Exactly the lines from the start of the data through the line containing "BiSbO$_4$ & Cmmm" should be output, with both ends kept and nothing added.

Supplied data Start Marker

LAK gives monoclinic Al6Hf2Ti3Zr (#12) (remark: doubtful: it includes the strain energy of another functional's geometry) a ΔE_mix vs. P4/mmm HfTiAl2 and P4/mmm ZrTiAl2 of 0.331 meV per atom.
DFT results

[DFT-LDA] ilmenite-type magnesium metagermanate in R-3, uniaxial [11-20] strain of +1.5%: energy relative to the unstrained cell = 1.900 meV/atom, uniaxial stress, positive in tension = 4.549 GPa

Calculated properties

Crystal  Space group  Case  Functional  Dilute heat of solution of Ta [eV]  Solution enthalpy ΔH_sol of Ta at the solid solubility limit [eV]  Ta solute misfit volume ΔV [Å^3]  Ta–vacancy binding energy [eV]
B2 TiRu  Pm-3m  dilute Ta solute  r²SCAN  -1.05  -0.10  2.9  0.24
Formula & Symmetry & Case & measured & Theory & Remark & Result \\
\hline
FeCl2 & R-3m & +0.75% biaxial strain in the (0001) plane & unstrained FeCl2 (R-3m): volume = 21.91 Å³/atom (diffraction) & rev-vdW-DF2 & - & volume 20.5 A^3/atom \\
Al2ScInN4 & P2/m & +1.6% uniaxial strain along [001] & - & r²SCAN & doubtful & effective mass of electrons 0.58 m₀ \\
LuKS$_2$ & R$\bar{3}$m & (10$\bar{1}$0) biaxial strain, ε$_∥$ = +3%, ε$_⊥$ = 0 & unstrained LuKS2 (R-3m): highest zone-centre phonon = 287 cm⁻¹ (single crystal, 300 K, Raman) & PBEsol & without LO-TO splitting & highest optical phonon frequency at Γ 267 cm-1 \\
Cr$_2$YRbO$_6$ & P4/mmm & alternating spin-up and spin-down (001) planes & - & PBE & - & ρ 5.567 g/cm3; mean distance to the closest neighbouring atom 2.055 angstrom \\
Al$_2$YLaO$_6$ & Imm2 & - & - & r2SCAN+D3(BJ) & doubtful & hole conductivity effective mass (directional harmonic mean) 1.067 m₀ \\
Ta2NbVO10 & Pm & -2.4% biaxial strain in the (001) plane, other dimensions held & - & PBE & - & hole conductivity effective mass (directional harmonic mean) 2.564 m₀; strain energy 19.37 meV/atom; average in-plane stress (tensile positive) -9.768 GPa \\
SnSi$_2$O$_6$ & C2 & +2.4% biaxial strain parallel to (100) & - & revPBE+D3(BJ) & - & effective mass of electrons 0.59 m₀ \\
BiSbO$_4$ & Cmmm & +0.8% axial strain in the [001] direction & unstrained BiSbO4 (C2/c): static permittivity = 19.3 (powder, microwave dielectric measurement) & PBE & - & ε$_s$ 24.1 \\
Ba$_2$SI$_2$ & Ibam & uniaxial [010] strain of +3%, laterally clamped & - & PET-MAD-S 1.6 (machine-learned potential) & - & strain energy 4.536 meV/atom; tension-positive uniaxial stress 1.040 GPa \\
SnSrF$_2$I$_2$ & - & isolated sheet, cell parameters taken from CaSnF$_2$I$_2$ & - & LDA & - & theoretical band gap 2.22 eV \\
SnSiS4 & P-4m2 & - & - & r2SCAN+rVV10 & - & bulk modulus 32 GPa \\
Ta$_2$O$_5$ & Cmmm & - & Ta2O5 (phase not stated): band gap = 4.2 eV (300 K) & GW (G₀W₀@PBE) & - & theoretical band gap 3.35 eV \\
First-principles data

Formula & Symmetry & System & Theory & Remark & Principal ⁵⁵Mn hyperfine value (smallest in size) [MHz] & Principal ⁵⁵Mn hyperfine value (middle in size) [MHz] & Principal ⁵⁵Mn hyperfine value (largest in size) [MHz] & Core-polarization part of the isotropic ⁵⁵Mn hyperfine coupling [MHz] \\
\hline
β-Ga$_2$O$_3$ & C2/m & Mn dopant on a Ga site (MnGa), charge 0, spin 2, on the Ga site with 6 O at a mean 2.00 Å, about C1 symmetry, nucleus: Mn with 6 O at 1.92 to 2.21 Å, part of the defect and with the most spin & hybrid DFT (HSE06) & transition-metal guests' couplings missed their lab check; the orbital term is left out, and may be large & -66.1 & -153 & -174 & -244 \\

DFT results

[RPA@PBEsol//r2SCAN+rVV10] EtOH adsorbed on α-cristobalite SiO2(101) with 4.9 single silanols per nm², coverage 0.61 per nm², intact (remark: the same calculation in CCSD(T)-corrected RPA+rSE missed its lab check): adsorption energy (negative if bound) = -0.73 eV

DFT results

r2SCAN meta-GGA gives H4SnNBr3 (space group R3) (remark: without LO-TO splitting) a highest zone-center phonon frequency of 3416 cm⁻¹.

MACE-MPA-0 (machine-learned potential) predicts that tetragonal InSn3 (space group I4/mmm) (remark: without LO-TO splitting) has a highest zone-center phonon frequency of 96 cm⁻¹.

optB88-vdW predicts that orthorhombic Ge4SiSn (space group Imm2) (at 3 GPa) (remark: without LO-TO splitting) has a highest zone-center phonon frequency of 367 cm⁻¹.

rev-vdW-DF2 gives LiSnAs (space group R-3m) (remark: without LO-TO splitting) a highest zone-center phonon frequency of 333 cm⁻¹.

Supplied data End Marker

**Your response:**
LAK gives monoclinic Al6Hf2Ti3Zr (#12) (remark: doubtful: it includes the strain energy of another functional's geometry) a ΔE_mix vs. P4/mmm HfTiAl2 and P4/mmm ZrTiAl2 of 0.331 meV per atom.
DFT results

[DFT-LDA] ilmenite-type magnesium metagermanate in R-3, uniaxial [11-20] strain of +1.5%: energy relative to the unstrained cell = 1.900 meV/atom, uniaxial stress, positive in tension = 4.549 GPa

Calculated properties

Crystal  Space group  Case  Functional  Dilute heat of solution of Ta [eV]  Solution enthalpy ΔH_sol of Ta at the solid solubility limit [eV]  Ta solute misfit volume ΔV [Å^3]  Ta–vacancy binding energy [eV]
B2 TiRu  Pm-3m  dilute Ta solute  r²SCAN  -1.05  -0.10  2.9  0.24
Formula & Symmetry & Case & measured & Theory & Remark & Result \\
\hline
FeCl2 & R-3m & +0.75% biaxial strain in the (0001) plane & unstrained FeCl2 (R-3m): volume = 21.91 Å³/atom (diffraction) & rev-vdW-DF2 & - & volume 20.5 A^3/atom \\
Al2ScInN4 & P2/m & +1.6% uniaxial strain along [001] & - & r²SCAN & doubtful & effective mass of electrons 0.58 m₀ \\
LuKS$_2$ & R$\bar{3}$m & (10$\bar{1}$0) biaxial strain, ε$_∥$ = +3%, ε$_⊥$ = 0 & unstrained LuKS2 (R-3m): highest zone-centre phonon = 287 cm⁻¹ (single crystal, 300 K, Raman) & PBEsol & without LO-TO splitting & highest optical phonon frequency at Γ 267 cm-1 \\
Cr$_2$YRbO$_6$ & P4/mmm & alternating spin-up and spin-down (001) planes & - & PBE & - & ρ 5.567 g/cm3; mean distance to the closest neighbouring atom 2.055 angstrom \\
Al$_2$YLaO$_6$ & Imm2 & - & - & r2SCAN+D3(BJ) & doubtful & hole conductivity effective mass (directional harmonic mean) 1.067 m₀ \\
Ta2NbVO10 & Pm & -2.4% biaxial strain in the (001) plane, other dimensions held & - & PBE & - & hole conductivity effective mass (directional harmonic mean) 2.564 m₀; strain energy 19.37 meV/atom; average in-plane stress (tensile positive) -9.768 GPa \\
SnSi$_2$O$_6$ & C2 & +2.4% biaxial strain parallel to (100) & - & revPBE+D3(BJ) & - & effective mass of electrons 0.59 m₀ \\
BiSbO$_4$ & Cmmm & +0.8% axial strain in the [001] direction & unstrained BiSbO4 (C2/c): static permittivity = 19.3 (powder, microwave dielectric measurement) & PBE & - & ε$_s$ 24.1 \\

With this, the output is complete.